Work required:
Search the material for the string "level", then report how many lines hold it, with no other text.

##### Data listing #####

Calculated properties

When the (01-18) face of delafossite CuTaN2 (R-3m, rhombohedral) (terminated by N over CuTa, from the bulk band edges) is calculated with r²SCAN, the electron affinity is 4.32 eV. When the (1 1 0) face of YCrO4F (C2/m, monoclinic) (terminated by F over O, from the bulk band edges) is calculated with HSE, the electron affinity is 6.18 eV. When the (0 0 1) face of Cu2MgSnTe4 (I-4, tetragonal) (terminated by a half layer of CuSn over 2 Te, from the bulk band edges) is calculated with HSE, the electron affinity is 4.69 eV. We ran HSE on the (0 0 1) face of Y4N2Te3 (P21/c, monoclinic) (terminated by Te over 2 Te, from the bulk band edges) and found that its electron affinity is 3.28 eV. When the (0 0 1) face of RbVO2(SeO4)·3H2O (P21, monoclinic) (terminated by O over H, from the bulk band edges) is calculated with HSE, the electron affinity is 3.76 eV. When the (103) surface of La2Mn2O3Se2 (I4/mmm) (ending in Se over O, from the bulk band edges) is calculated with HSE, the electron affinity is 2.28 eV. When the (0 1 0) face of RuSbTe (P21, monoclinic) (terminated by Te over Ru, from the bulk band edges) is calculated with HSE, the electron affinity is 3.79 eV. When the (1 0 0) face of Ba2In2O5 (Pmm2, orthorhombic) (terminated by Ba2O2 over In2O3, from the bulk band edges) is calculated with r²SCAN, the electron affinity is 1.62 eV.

#####
##### Data listing #####

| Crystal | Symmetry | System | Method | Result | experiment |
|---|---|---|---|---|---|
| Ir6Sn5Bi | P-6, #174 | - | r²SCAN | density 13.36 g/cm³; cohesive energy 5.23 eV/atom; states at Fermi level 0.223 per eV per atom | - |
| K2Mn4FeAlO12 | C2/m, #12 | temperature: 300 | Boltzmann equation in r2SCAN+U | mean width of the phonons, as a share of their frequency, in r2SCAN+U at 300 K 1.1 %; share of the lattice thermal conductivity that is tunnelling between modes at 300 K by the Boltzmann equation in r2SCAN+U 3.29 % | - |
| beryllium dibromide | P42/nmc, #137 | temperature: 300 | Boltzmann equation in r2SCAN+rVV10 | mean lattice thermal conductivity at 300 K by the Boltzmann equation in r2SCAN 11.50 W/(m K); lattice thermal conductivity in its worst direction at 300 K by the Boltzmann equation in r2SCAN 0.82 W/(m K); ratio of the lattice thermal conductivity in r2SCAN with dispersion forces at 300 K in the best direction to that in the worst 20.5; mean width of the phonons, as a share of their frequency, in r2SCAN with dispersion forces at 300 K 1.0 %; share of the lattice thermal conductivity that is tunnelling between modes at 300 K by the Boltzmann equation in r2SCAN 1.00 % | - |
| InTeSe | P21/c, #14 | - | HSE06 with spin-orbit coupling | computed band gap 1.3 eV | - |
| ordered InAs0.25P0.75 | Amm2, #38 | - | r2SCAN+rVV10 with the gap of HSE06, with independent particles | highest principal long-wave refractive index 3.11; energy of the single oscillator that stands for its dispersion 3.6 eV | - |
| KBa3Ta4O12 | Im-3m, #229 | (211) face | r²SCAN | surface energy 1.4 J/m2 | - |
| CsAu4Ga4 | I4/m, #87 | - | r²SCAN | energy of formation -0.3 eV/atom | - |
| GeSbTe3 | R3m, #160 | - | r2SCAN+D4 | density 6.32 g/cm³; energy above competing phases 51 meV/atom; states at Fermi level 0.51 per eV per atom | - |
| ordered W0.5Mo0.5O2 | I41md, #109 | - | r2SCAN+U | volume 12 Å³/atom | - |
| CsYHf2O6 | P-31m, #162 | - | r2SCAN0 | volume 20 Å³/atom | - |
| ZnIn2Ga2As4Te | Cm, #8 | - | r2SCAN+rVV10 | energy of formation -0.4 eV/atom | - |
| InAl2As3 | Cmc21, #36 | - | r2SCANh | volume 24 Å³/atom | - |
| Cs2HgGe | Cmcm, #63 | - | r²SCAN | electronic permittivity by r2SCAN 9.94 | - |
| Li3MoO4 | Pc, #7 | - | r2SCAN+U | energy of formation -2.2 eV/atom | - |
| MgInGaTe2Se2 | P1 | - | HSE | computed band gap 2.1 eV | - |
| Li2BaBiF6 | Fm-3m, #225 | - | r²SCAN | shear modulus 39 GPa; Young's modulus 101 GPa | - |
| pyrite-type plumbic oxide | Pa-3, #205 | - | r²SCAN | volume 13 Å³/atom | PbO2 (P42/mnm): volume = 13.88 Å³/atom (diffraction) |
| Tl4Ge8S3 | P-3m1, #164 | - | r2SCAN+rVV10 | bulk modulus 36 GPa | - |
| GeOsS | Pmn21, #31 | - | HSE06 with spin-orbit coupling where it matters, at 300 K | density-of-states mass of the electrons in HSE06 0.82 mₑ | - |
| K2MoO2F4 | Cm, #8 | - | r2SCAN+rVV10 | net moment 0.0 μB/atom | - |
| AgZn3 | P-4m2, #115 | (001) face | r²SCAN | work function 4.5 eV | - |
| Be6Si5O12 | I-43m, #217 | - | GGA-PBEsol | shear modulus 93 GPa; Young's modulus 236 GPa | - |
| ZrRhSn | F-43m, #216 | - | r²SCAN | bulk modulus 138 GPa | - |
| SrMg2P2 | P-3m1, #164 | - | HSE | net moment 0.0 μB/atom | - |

#####
##### Data listing #####

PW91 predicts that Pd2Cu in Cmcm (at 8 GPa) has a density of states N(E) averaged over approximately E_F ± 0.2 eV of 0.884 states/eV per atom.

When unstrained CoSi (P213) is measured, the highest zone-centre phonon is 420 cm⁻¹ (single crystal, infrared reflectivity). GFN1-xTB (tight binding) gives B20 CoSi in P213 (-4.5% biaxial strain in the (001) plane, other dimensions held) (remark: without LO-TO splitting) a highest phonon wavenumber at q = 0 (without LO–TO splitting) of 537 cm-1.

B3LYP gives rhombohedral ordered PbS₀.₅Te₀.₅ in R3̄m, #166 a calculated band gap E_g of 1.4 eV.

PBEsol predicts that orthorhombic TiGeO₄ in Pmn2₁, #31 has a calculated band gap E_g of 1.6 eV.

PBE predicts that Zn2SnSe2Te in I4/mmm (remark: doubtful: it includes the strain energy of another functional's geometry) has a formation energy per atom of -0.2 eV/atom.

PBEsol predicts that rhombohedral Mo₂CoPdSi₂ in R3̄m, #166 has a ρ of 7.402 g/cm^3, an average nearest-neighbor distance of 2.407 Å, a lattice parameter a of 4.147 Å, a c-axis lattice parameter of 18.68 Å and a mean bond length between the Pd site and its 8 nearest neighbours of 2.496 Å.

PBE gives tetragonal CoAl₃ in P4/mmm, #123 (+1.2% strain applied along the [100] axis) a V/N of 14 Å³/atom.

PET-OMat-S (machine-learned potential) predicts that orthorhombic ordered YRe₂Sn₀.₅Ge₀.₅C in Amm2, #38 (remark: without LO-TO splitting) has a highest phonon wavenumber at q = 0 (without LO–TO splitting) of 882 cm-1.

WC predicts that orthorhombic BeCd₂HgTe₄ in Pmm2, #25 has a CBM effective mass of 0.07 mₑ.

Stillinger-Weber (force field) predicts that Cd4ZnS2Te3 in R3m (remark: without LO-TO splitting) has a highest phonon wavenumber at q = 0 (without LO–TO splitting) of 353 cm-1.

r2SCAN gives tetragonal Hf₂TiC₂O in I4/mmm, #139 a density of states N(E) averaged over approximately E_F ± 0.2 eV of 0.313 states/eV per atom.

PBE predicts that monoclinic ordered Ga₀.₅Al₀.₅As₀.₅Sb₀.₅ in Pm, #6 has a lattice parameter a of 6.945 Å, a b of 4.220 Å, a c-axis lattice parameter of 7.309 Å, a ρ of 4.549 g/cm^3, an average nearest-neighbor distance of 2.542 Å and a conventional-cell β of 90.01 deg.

#####

Completed task:
2